◆ **Provided text**:
* * *

Perhaps controversially, he claims that a business’s goal is not merely to make as much money as possible, but to create other positive results.

Multi-billionaire Amazon CEO Jeff Bezos might not agree. He defended his company as one with an “intentional approach”, rather than the “soulless, dystopian” nightmare portrayed by the Times.

Employee Nick Ciubotariu echoed his sentiments in a riposte on LinkedIn, insisting that Amazon was a productive, data-driven environment rather than an unforgiving one. But this emphasis on production is perhaps part of the problem.

HUMANS AND ROBOTS

With a growing trend for artificial intelligence, the benefit of people is that they provide something different to tireless, efficient machines.

“We’re not upgrading humans as fast as we are technology,” said Anthony. “We’re starting to treat people like another robot that we can get rid of, something mechanised. If I see you as a unit of economic production then I value you in terms of your output. It devalues and dehumanises you.”

Even great thinkers from the world of science, including Stephen Hawking and Elon Musk, have pointed out the existential crisis presented by advances in technology. It allows opportunities for companies to run differently, but there needs to be a balance between humans and robots.

PEOPLE BEFORE PROFIT

Anthony believes that our greatest leaders were people-centric, putting human first in all decisions.

“The Mandelas, the Martin Luther Kings emerged in response to major things, Apartheid and oppression. They responded to need by saying, ‘I see you with your hopes, dreams and aspirations’.

“That’s what should have happened on the docks — someone should have said, ‘These are people with families, this is how they should be treated’. You have to put yourself in their shoes.”

Leaders need to think about both “proper and permissive” ways to act, he added. “With the expenses scandal, MPs were saying they were operating within the law. So it was permissible, but was it proper?”

COMMUNITY FIRST

The idea is to put engagement of staff, customers and communities before everything else. Unilever’s Paul Polman recently took up this concept in his plan for a sustainable future, insisting that a business cannot “just be a business”, and cannot prosper where a community fails.

If a community succeeds, people will buy more cosmetics, food and even banking products, so it makes sense to move the focus away from the profit margin.

Netflix recently grabbed the world’s attention by announcing that employees could take as much parental leave, and as much annual leave, as they chose, in keeping with a philosophy of
trust. If you respect the ability of staff to act as responsible adults, they will do so, the thinking goes.

Some argued this policy might encourage staff to not use all their leave to display their dedication. In fact, its success depends on whether a company shows staff it values their mental, physical and emotional wellbeing.

Ruling with love, not fear, could genuinely be the secret to a successful workplace.

Anthony Howard’s tips for human-centred success

● Understand the moral and technological challenges

● Create a long-term outlook that underpins sustainability

● Discover your purpose and foster virtues that help achieve it

● Influence others by building meaningful, person-to-person relationships

● Turn your personal moral values into a leadership style that will benefit and inspire others.

* * *

◆ **Description of the task**:
Using the article on human-centred leadership, explain why it makes sense for a business to shift its focus away from the profit margin.

* * *

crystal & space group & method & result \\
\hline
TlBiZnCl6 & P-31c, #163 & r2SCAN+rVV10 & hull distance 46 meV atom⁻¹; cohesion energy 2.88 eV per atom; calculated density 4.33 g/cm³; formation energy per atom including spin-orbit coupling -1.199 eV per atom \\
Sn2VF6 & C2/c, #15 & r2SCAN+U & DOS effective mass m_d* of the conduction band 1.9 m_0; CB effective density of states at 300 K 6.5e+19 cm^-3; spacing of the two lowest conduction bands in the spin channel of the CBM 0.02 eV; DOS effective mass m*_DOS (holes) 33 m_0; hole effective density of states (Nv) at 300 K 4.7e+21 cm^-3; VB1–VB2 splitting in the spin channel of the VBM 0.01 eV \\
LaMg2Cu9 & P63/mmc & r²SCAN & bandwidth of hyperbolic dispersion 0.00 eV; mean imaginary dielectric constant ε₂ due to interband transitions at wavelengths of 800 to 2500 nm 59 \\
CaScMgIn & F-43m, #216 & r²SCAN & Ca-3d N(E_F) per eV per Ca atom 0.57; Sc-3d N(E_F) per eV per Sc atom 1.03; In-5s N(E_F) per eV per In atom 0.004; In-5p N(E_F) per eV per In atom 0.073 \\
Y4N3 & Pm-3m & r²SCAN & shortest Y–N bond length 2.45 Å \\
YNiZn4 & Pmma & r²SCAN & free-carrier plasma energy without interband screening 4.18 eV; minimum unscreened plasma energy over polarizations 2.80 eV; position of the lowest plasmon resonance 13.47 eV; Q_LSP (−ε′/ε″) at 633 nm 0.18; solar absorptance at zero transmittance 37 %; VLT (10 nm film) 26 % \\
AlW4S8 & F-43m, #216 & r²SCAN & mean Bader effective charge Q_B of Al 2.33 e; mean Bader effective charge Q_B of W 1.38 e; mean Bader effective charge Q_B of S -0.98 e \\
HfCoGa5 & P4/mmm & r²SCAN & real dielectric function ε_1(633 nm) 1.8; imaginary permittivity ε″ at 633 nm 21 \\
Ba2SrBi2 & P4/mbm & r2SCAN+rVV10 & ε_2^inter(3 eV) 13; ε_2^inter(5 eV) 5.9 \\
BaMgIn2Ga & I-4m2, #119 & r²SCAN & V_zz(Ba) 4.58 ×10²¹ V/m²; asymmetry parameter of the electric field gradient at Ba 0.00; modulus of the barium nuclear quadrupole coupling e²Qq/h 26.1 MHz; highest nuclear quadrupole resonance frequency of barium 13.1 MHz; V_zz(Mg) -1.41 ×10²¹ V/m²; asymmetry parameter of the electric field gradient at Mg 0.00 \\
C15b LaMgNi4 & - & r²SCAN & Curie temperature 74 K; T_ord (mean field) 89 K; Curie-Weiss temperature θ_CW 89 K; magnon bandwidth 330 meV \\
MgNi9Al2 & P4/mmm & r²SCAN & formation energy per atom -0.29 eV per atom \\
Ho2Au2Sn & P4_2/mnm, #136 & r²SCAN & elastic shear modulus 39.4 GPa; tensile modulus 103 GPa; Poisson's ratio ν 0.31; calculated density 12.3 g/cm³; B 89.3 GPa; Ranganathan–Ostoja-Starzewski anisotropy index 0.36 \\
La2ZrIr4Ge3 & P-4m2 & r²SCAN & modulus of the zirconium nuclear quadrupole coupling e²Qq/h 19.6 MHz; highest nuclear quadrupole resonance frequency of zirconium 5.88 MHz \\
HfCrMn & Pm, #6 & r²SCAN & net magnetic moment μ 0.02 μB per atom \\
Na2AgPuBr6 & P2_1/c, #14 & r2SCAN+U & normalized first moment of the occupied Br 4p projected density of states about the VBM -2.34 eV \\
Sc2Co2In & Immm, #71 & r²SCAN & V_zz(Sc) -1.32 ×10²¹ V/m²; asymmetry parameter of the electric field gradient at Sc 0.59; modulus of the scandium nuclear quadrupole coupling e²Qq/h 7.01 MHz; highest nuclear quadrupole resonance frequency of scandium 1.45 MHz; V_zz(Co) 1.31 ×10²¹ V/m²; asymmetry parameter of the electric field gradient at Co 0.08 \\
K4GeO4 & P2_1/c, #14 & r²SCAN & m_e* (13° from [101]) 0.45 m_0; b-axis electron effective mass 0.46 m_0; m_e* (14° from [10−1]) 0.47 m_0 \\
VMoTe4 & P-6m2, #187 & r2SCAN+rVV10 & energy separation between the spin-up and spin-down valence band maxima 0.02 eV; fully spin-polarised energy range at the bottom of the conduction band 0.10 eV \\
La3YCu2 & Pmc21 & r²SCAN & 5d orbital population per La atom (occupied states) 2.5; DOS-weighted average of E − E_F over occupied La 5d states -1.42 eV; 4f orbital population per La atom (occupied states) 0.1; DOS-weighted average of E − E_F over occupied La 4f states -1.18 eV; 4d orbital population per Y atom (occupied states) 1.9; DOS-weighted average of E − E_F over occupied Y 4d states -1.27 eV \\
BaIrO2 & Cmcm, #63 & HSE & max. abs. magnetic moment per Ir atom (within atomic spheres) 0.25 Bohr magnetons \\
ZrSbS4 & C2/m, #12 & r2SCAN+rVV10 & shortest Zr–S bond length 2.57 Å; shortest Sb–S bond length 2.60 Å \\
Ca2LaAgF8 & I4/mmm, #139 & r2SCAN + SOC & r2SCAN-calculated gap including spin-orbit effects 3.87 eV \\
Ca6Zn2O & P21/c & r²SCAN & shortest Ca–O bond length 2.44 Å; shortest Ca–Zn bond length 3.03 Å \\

* * *

◆ **Answer to this exercise**:
If a community succeeds, people will buy more cosmetics, food and even banking products. It therefore makes sense for a business to move its focus away from the profit margin.